Regulators in Florida have refused to approve gaming firm Bestbet’s request to install 2,000 slot machines at its Jacksonville facility citing legal reasons. According to local media reports, the company had submitted a license application with the state for operating slots at its poker room located at a converted warehouse in Arlington.
Duval County voters had voted in favour of adding gaming machines in a November referendum on which Bestbet had spent over $2 million. The Jacksonville poker room is the only gaming facility through a 50-mile radius. However, the state sent a letter last week to bestbet President Jamie Shelton rejecting the application and provided three reasons for doing so.

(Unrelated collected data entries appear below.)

Relaxed crystal structures

Sc2NBr2 (P-3m1), relaxed in r2SCAN+rVV10:
{"group": "P-3m1", "cell": {"a": 3.428, "c": 9.273}, "sites": [["N", "1a", 0, 0, 0], ["Sc", "2d", "1/3", "2/3", 0.1254], ["Br", "2d", "2/3", "1/3", 0.323]]}

RbScBrCl2 (Cmcm), relaxed in r2SCAN+rVV10:
{"group": "Cmcm", "cell": {"a": 7.231, "b": 12.981, "c": 5.906}, "sites": [["Rb", "4c", 0, 0.34, 0.75], ["Sc", "4a", 0, 0, 0], ["Br", "4c", 0, 0.1776, 0.25], ["Cl", "8g", 0.253, 0.9208, 0.25]]}

KScBrCl2 (Cmcm), relaxed in r2SCAN+rVV10:
{"group": "Cmcm", "cell": {"a": 7.127, "b": 12.903, "c": 5.873}, "sites": [["K", "4c", 0, 0.3449, 0.75], ["Sc", "4a", 0, 0, 0], ["Br", "4c", 0, 0.1793, 0.25], ["Cl", "8g", 0.258, 0.9217, 0.25]]}

RbScBrCl2 (Cmcm), relaxed in PBE:
{"group": "Cmcm", "cell": {"a": 7.463, "b": 13.477, "c": 6.026}, "sites": [["Rb", "4c", 0, 0.3417, 0.75], ["Sc", "4a", 0, 0, 0], ["Br", "4c", 0, 0.1725, 0.25], ["Cl", "8g", 0.2457, 0.9238, 0.25]]}

ScCBr (C2/m), relaxed in r2SCAN+rVV10:
{"group": "C2/m", "cell": {"a": 6.56, "b": 3.552, "c": 9.628, "beta": 98.95}, "sites": [["Sc", "4i", 0.4081, 0, 0.1428], ["C", "4i", 0.0918, 0, 0.0397], ["Br", "4i", 0.7973, 0, 0.3308]]}

ScSiBr (P-3m1), relaxed in PBE:
{"group": "P-3m1", "cell": {"a": 3.922, "c": 11.13}, "sites": [["Sc", "2c", 0, 0, 0.1592], ["Si", "2d", "1/3", "2/3", 0.0132], ["Br", "2d", "2/3", "1/3", 0.313]]}

CsScBrCl2 (Cmcm), relaxed in r2SCAN+rVV10:
{"group": "Cmcm", "cell": {"a": 7.432, "b": 13.156, "c": 5.973}, "sites": [["Cs", "4c", 0, 0.3387, 0.75], ["Sc", "4a", 0, 0, 0], ["Br", "4c", 0, 0.1742, 0.25], ["Cl", "8g", 0.245, 0.9209, 0.25]]}

Relaxed structures: MnIn2SnO6

One point defect at a time was put into MnIn2SnO6: In vacancy; Cu interstitial. The perfect cell has 30 atoms. Its lattice was held, and the atoms relaxed.

MnIn2SnO6 (R-3), spin-polarized, not the ground state, relaxed in r2SCAN:
{"group": "R-3", "cell": {"a": 5.496, "c": 14.85}, "sites": [["In", "6c", 0, 0, 0.2024], ["Mn", "3a", 0, 0, 0], ["O", "18f", 0.0115, 0.376, 0.7607], ["Sn", "3b", 0, 0, 0.5]]}

MnIn2SnO6 (R-3), spin-polarized, not the ground state, relaxed in PBEsol:
{"group": "R-3", "cell": {"a": 5.5, "c": 14.581}, "sites": [["In", "6c", 0, 0, 0.2051], ["Mn", "3a", 0, 0, 0], ["O", "18f", 0.0147, 0.3794, 0.7587], ["Sn", "3b", 0, 0, 0.5]]}

A neutral In vacancy in MnIn2SnO6 (R-3), 30-atom cell, spin-polarized, not the ground state, relaxed in r2SCAN:
29
Lattice="-5.4958 0 0 2.7479 -4.7595 0 0 0 14.8496" pbc="T T T"
O -1.995 -3.361 1.176
O -1.534 -0.241 1.155
O -4.413 -1.48 1.275
In 0.085 -3.278 1.694
Sn -2.656 -1.701 2.328
In -5.386 -0.108 2.768
O 1.79 -3.148 3.43
O -0.87 -1.908 3.373
O -3.327 -0.006 3.37
Mn 0.108 -3.244 4.917
O 0.986 -4.516 6.528
O 0.71 -1.632 6.535
O -1.641 -3.337 6.554
In -2.729 -1.579 7.077
Sn -2.738 -4.744 7.654
In 0.006 -3.145 8.143
O -3.426 -3.028 8.702
O -1.132 -1.411 8.698
O -3.668 -0.246 8.718
Mn -2.836 -1.515 10.173
O -4.339 -1.832 11.113
O -1.85 -2.644 11.24
O -2.384 -0.081 11.222
Sn -0.102 -3.078 12.274
In -2.865 -1.514 12.971
O -1.181 -4.515 13.542
O -0.798 -1.481 13.537
O 1.524 -3.213 13.555
Mn 2.67 -4.722 14.473

A neutral In vacancy in MnIn2SnO6 (R-3), 30-atom cell, spin-polarized, not the ground state, relaxed in PBEsol:
29
Lattice="-5.5005 0 0 2.7502 -4.7635 0 0 0 14.5811" pbc="T T T"
O -2.023 -3.364 1.143
O -1.546 -0.234 1.137
O -4.445 -1.457 1.239
In 0.064 -3.271 1.625
Sn -2.681 -1.692 2.305
In -5.414 -0.099 2.761
O -0.6 -4.748 3.347
O -0.883 -1.915 3.35
O 1.758 -3.141 3.406
Mn 0.084 -3.237 4.82
O 0.979 -4.516 6.361
O -1.633 -3.34 6.381
O 0.7 -1.649 6.366
In -2.735 -1.584 6.901
Sn -2.742 -4.751 7.491
In 0.005 -3.152 7.994
O -3.426 -3.025 8.54
O -1.146 -1.42 8.542
O -3.665 -0.255 8.55
Mn -2.815 -1.525 9.973
O -4.317 -1.825 10.924
O -1.843 -2.664 11.035
O -2.345 -0.092 11.008
Sn -0.078 -3.092 12.051
In -2.845 -1.522 12.763
O -1.163 -4.523 13.332
O -0.767 -1.471 13.324
O 1.561 -3.244 13.354
Mn 2.683 -4.72 14.229

A neutral Cu interstitial in MnIn2SnO6 (R-3), 30-atom cell, spin-polarized, not the ground state, relaxed in r2SCAN:
{"group": "P-1", "cell": {"a": 5.496, "b": 5.496, "c": 14.85, "alpha": 90.0, "beta": 90.0, "gamma": 120.0}, "sites": [["Cu", "1b", 0, 0, 0.5], ["In", "2i", 0.1656, 0.3328, 0.961], ["In", "2i", 0.1888, 0.3509, 0.3582], ["In", "2i", 0.494, 0.9936, 0.7127], ["Mn", "1f", 0.5, 0, 0.5], ["Mn", "2i", 0.171, 0.334, 0.1597], ["O", "2i", 0.1103, 0.6338, 0.7461], ["O", "2i", 0.1402, 0.0172, 0.2541], ["O", "2i", 0.1552, 0.9566, 0.928], ["O", "2i", 0.1916, 0.7212, 0.3997], ["O", "2i", 0.1998, 0.6563, 0.0725], ["O", "2i", 0.2075, 0.0344, 0.6001], ["O", "2i", 0.4531, 0.6769, 0.601], ["O", "2i", 0.4591, 0.3016, 0.0725], ["O", "2i", 0.4989, 0.3688, 0.7465], ["Sn", "1d", 0.5, 0, 0], ["Sn", "2i", 0.1559, 0.3345, 0.6768]]}

A neutral Cu interstitial in MnIn2SnO6 (R-3), 30-atom cell, spin-polarized, not the ground state, relaxed in PBEsol:
{"group": "P-1", "cell": {"a": 5.5, "b": 5.5, "c": 14.581, "alpha": 90.0, "beta": 90.0, "gamma": 120.0}, "sites": [["Cu", "1b", 0, 0, 0.5], ["In", "2i", 0.0066, 0.5029, 0.2849], ["In", "2i", 0.3327, 0.1671, 0.9585], ["In", "2i", 0.3522, 0.164, 0.359], ["Mn", "1g", 0, 0.5, 0.5], ["Mn", "2i", 0.3342, 0.1637, 0.1591], ["O", "2i", 0.0191, 0.8804, 0.2516], ["O", "2i", 0.034, 0.8213, 0.5998], ["O", "2i", 0.045, 0.1983, 0.0736], ["O", "2i", 0.2775, 0.4694, 0.5991], ["O", "2i", 0.302, 0.8442, 0.0743], ["O", "2i", 0.3207, 0.7763, 0.4001], ["O", "2i", 0.3455, 0.5449, 0.9258], ["O", "2i", 0.3653, 0.4759, 0.2512], ["O", "2i", 0.37, 0.8673, 0.7492], ["Sn", "1c", 0, 0.5, 0], ["Sn", "2i", 0.3349, 0.1772, 0.6775]]}

Relaxed crystal structures

NaBa2IrO6 (Fm-3m), relaxed in r2SCAN:
{"group": "Fm-3m", "cell": {"a": 8.277}, "sites": [["Ba", "8c", 0.25, 0.25, 0.25], ["Na", "4b", 0.5, 0.5, 0.5], ["Ir", "4a", 0, 0, 0], ["O", "24e", 0.2288, 0, 0]]}

LiBaLaIrO6 (F-43m), relaxed in r2SCAN:
{"group": "F-43m", "cell": {"a": 7.925}, "sites": [["Ba", "4c", 0.25, 0.25, 0.25], ["La", "4d", 0.75, 0.75, 0.75], ["Li", "4b", 0.5, 0.5, 0.5], ["Ir", "4a", 0, 0, 0], ["O", "24f", 0.2422, 0, 0]]}

RaBaCaIrO6 (F-43m), relaxed in r2SCAN:
{"group": "F-43m", "cell": {"a": 8.419}, "sites": [["Ba", "4c", 0.25, 0.25, 0.25], ["Ra", "4d", 0.75, 0.75, 0.75], ["Ca", "4b", 0.5, 0.5, 0.5], ["Ir", "4a", 0, 0, 0], ["O", "24f", 0.2296, 0, 0]]}

Ra2BaIrO6 (C2/m), relaxed in r2SCAN:
{"group": "C2/m", "cell": {"a": 10.742, "b": 6.176, "c": 6.366, "beta": 124.66}, "sites": [["Ra", "4i", 0.2446, 0, 0.7378], ["Ba", "2a", 0, 0, 0], ["Ir", "2d", 0, 0.5, 0.5], ["O", "4i", 0.2874, 0, 0.2236], ["O", "8j", 0.0371, 0.2787, 0.3264]]}

NaBa4YIr2O12 (R-3m), relaxed in r2SCAN:
{"group": "R-3m", "cell": {"a": 5.889, "c": 28.91}, "sites": [["Na", "3a", 0, 0, 0], ["Y", "3b", 0, 0, 0.5], ["Ba", "6c", 0, 0, 0.1212], ["Ba", "6c", 0, 0, 0.3718], ["Ir", "6c", 0, 0, 0.2505], ["O", "18h", 0.8467, 0.1533, 0.2876], ["O", "18h", 0.1558, 0.8442, 0.2106]]}

LiBa4YIr2O12 (R-3m), relaxed in r2SCAN:
{"group": "R-3m", "cell": {"a": 5.837, "c": 28.695}, "sites": [["Li", "3a", 0, 0, 0], ["Y", "3b", 0, 0, 0.5], ["Ba", "6c", 0, 0, 0.1201], ["Ba", "6c", 0, 0, 0.3716], ["Ir", "6c", 0, 0, 0.2522], ["O", "18h", 0.8437, 0.1563, 0.2893], ["O", "18h", 0.156, 0.844, 0.2116]]}

Ba2CaIrO6 (Fm-3m), relaxed in HSE06:
{"group": "Fm-3m", "cell": {"a": 8.351}, "sites": [["Ba", "8c", 0.25, 0.25, 0.25], ["Ca", "4b", 0.5, 0.5, 0.5], ["Ir", "4a", 0, 0, 0], ["O", "24e", 0.229, 0, 0]]}

Ba2SrIrO6 (C2/m), relaxed in r2SCAN:
{"group": "C2/m", "cell": {"a": 10.426, "b": 6.012, "c": 6.119, "beta": 125.07}, "sites": [["Ba", "4i", 0.2471, 0, 0.7422], ["Sr", "2a", 0, 0, 0], ["Ir", "2d", 0, 0.5, 0.5], ["O", "4i", 0.2789, 0, 0.2168], ["O", "8j", 0.0342, 0.2737, 0.3145]]}

Relaxed structures: Sb2Te3

The crystal structure of Sb2Te3 at 2 GPa was changed from R-3m to Immm, C2/m or C2/c. The composition was held, and the atoms and the lattice relaxed at 2 GPa within each structure's symmetry.

Sb2Te3 (Immm), at 2 GPa, relaxed in PBE+D3(BJ) (VASP):
{"group": "Immm", "cell": {"a": 4.195, "b": 6.169, "c": 22.833}, "sites": [["Sb", "4j", 0, 0.5, 0.0999], ["Sb", "4j", 0, 0.5, 0.3005], ["Te", "2b", 0, 0.5, 0.5], ["Te", "2c", 0, 0, 0.5], ["Te", "4i", 0, 0, 0.1052], ["Te", "4i", 0, 0, 0.3024]]}

Sb2Te3 (C2/m), at 2 GPa, relaxed in PBE+D3(BJ) (VASP):
{"group": "C2/m", "cell": {"a": 14.963, "b": 4.187, "c": 9.349, "beta": 93.77}, "sites": [["Sb", "4i", 0.0212, 0, 0.7947], ["Sb", "4i", 0.2264, 0, 0.203], ["Te", "4i", 0.0728, 0.5, 0.374], ["Te", "4i", 0.134, 0.5, 0.9959], ["Te", "4i", 0.1732, 0, 0.6203]]}

Sb2Te3 (C2/c), at 2 GPa, relaxed in PBE+D3(BJ) (VASP):
{"group": "C2/c", "cell": {"a": 9.865, "b": 7.92, "c": 7.562, "beta": 106.15}, "sites": [["Sb", "8f", 0.2006, 0.3649, 0.6492], ["Te", "4e", 0, 0.3907, 0.25], ["Te", "8f", 0.1178, 0.1151, 0.9621]]}

Relaxed surfaces of Sc2S3 (Fddd)

Miller indices refer to the conventional cell with roughly a = 10.4 Å, b = 7.4 Å, c = 22.1 Å. A slab's termination, or an adsorbate's site, needn't be the most stable one. Unless it was free, the lattice is the bulk crystal's, which may come from another functional.

A (100) slab with CO added as an adsorbate (COS24Sc16), relaxed in r2SCAN with the first 20 atoms held:
42
Lattice="7.4136 0 0 -3.7068 11.0601 0 0 0 22.814" pbc="T T F"
S 2.634 1.042 5.922
S 2.926 4.488 5.922
S -1.074 8.289 6.237
S 2.927 8.301 6.237
S 6.584 1.035 6.272
S -1.024 4.495 6.272
Sc 4.523 2.663 6.438
Sc 1.038 2.867 6.438
Sc 4.585 6.444 6.35
Sc -2.732 10.146 6.35
Sc -0.907 8.336 8.732
Sc 2.76 8.254 8.732
S 4.681 6.488 8.819
S -2.827 10.102 8.819
Sc 6.493 0.91 8.855
S 0.865 2.776 8.912
S 4.696 2.754 8.912
Sc -0.933 4.62 8.855
S 0.868 6.496 8.898
S 0.986 10.094 8.898
S 6.429 0.964 11.42
S -0.864 4.56 11.415
S -0.869 8.286 11.401
S 2.71 8.308 11.402
S 2.834 0.964 11.493
S 2.732 4.572 11.492
Sc 0.929 6.438 11.454
Sc 0.908 10.163 11.462
Sc 0.913 2.716 11.582
Sc 4.648 2.8 11.583
Sc -1.044 8.187 13.87
Sc 2.88 8.394 13.871
Sc 2.717 0.922 14.008
Sc 2.83 4.626 13.957
S 1.016 6.564 14.042
S 1.069 2.787 14.091
S 4.498 2.786 14.08
S 0.826 10.015 14.05
S 4.482 6.575 14.404
S -2.646 10.013 14.391
C 3.123 0.912 16.413
O 3.354 0.92 17.513

A (100) slab with CO added as an adsorbate (COS24Sc16), relaxed in r2SCAN with the first 20 atoms held:
42
Lattice="7.4136 0 0 -3.7068 11.0601 0 0 0 22.814" pbc="T T F"
S 2.634 1.042 5.922
S 2.926 4.488 5.922
S -1.074 8.289 6.237
S 2.927 8.301 6.237
S 6.584 1.035 6.272
S -1.024 4.495 6.272
Sc 4.523 2.663 6.438
Sc 1.038 2.867 6.438
Sc 4.585 6.444 6.35
Sc -2.732 10.146 6.35
Sc -0.907 8.336 8.732
Sc 2.76 8.254 8.732
S 4.681 6.488 8.819
S -2.827 10.102 8.819
Sc 6.493 0.91 8.855
S 0.865 2.776 8.912
S 4.696 2.754 8.912
Sc -0.933 4.62 8.855
S 0.868 6.496 8.898
S 0.986 10.094 8.898
S 6.424 0.969 11.415
S -0.868 4.565 11.418
S -0.86 8.284 11.398
S 2.72 8.304 11.399
S 2.827 0.958 11.488
S 2.729 4.569 11.524
Sc 0.94 6.432 11.461
Sc 0.923 10.151 11.455
Sc 0.909 2.725 11.58
Sc 4.647 2.814 11.587
Sc -1.034 8.19 13.867
Sc 2.894 8.396 13.868
Sc 2.725 0.9 13.953
Sc 2.819 4.597 14.021
S 1.022 6.572 14.048
S 0.832 10.024 14.04
S 1.058 2.743 14.075
S 4.482 2.743 14.089
S 4.495 6.571 14.371
S -2.633 10.012 14.406
O 2.611 4.596 16.513
C 2.527 4.6 17.639
Relaxed structures: Lu2S3

A uniaxial stress strained Lu2S3 along [11-20]. Positive strain is tensile. The atoms and the rest of the lattice relaxed, so that the only stress is the imposed one.

Lu2S3 (R-3c), -2% uniaxial strain along [11-20], relaxed in PBEsol (VASP):
{"group": "C2/c", "cell": {"a": 11.651, "b": 6.534, "c": 7.189, "beta": 122.84}, "sites": [["Lu", "8f", 0.1, 0.2518, 0.045], ["S", "4e", 0, 0.4399, 0.25], ["S", "8f", 0.1512, 0.0994, 0.7498]]}

Lu2S3 (R-3c), -1% uniaxial strain along [11-20], relaxed in PBEsol (VASP):
{"group": "C2/c", "cell": {"a": 11.6, "b": 6.601, "c": 7.162, "beta": 122.76}, "sites": [["Lu", "8f", 0.0994, 0.2508, 0.0457], ["S", "4e", 0, 0.443, 0.25], ["S", "8f", 0.1516, 0.0986, 0.7499]]}

Lu2S3 (R-3c), +1% uniaxial strain along [11-20], relaxed in PBEsol (VASP):
{"group": "C2/c", "cell": {"a": 11.5, "b": 6.734, "c": 7.104, "beta": 122.57}, "sites": [["Lu", "8f", 0.0983, 0.2493, 0.0473], ["S", "4e", 0, 0.4488, 0.25], ["S", "8f", 0.1524, 0.0975, 0.75]]}

Lu2S3 (R-3c), +2% uniaxial strain along [11-20], relaxed in PBEsol (VASP):
{"group": "C2/c", "cell": {"a": 11.455, "b": 6.801, "c": 7.073, "beta": 122.48}, "sites": [["Lu", "8f", 0.0979, 0.2486, 0.0481], ["S", "4e", 0, 0.4514, 0.25], ["S", "8f", 0.1526, 0.0971, 0.7498]]}

Lu2S3 (R-3c), +2% uniaxial strain along [11-20], other dimensions held, relaxed in PBEsol (VASP):
{"group": "C2/c", "cell": {"a": 11.549, "b": 6.801, "c": 7.133, "beta": 122.66}, "sites": [["Lu", "8f", 0.0981, 0.2491, 0.0475], ["S", "4e", 0, 0.4501, 0.25], ["S", "8f", 0.1522, 0.0973, 0.7503]]}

The first reason is that state law does not allow slots in counties where a referendum was held unless the referendum is authorized by the State Constitution. Secondly, the Florida Constitution allows a referendum to be held only in counties of Miami-Dade and Broward. And the third reason is that existing law permits slots in only those properties which are connected to a live gaming facility.
Bestbet Jacksonville is currently operating under an agreement with a sister company located in Orange Park, but has no live racing. The company has a timeframe of 21 days to challenge the state’s decision by filing an appeal or asking for an administrative hearing.
Spokesman for Bestbet Brian Hughes said no action was proposed for now. Another casino, Gretna Racing from Gadsden County has already filed a legal suit against the state for similar reasons. The case is pending before the Florida Supreme Court.
In a statement, Hughes said,
“There is no plan to sue at this time because it appears an existing court case and legislative action may offer (the Florida Department of Business and Professional Regulations) new guidance on the issue. Bestbet is hopeful the Legislature and the courts will recognize that a decisive majority in Duval County voted in support of adding slot machine games.”
Florida’s legislative houses in the meanwhile are considering two competing gambling bills. As per a proposal introduced in the House, no new slots licenses will be issued in the state. The legislation before the Senate is however suggesting that slots be authorized in all counties where voters have indicated approval in referenda.
Under the Senate’s plan, counties that would become eligible to open casino facilities are Gadsden, Duval, Hamilton, Brevard, Palm Beach, Lee, Washington and St. Lucie. The opposing views on gambling expansion is likely to turn into a heated debate and it remains to be seen which side will gain legislative support.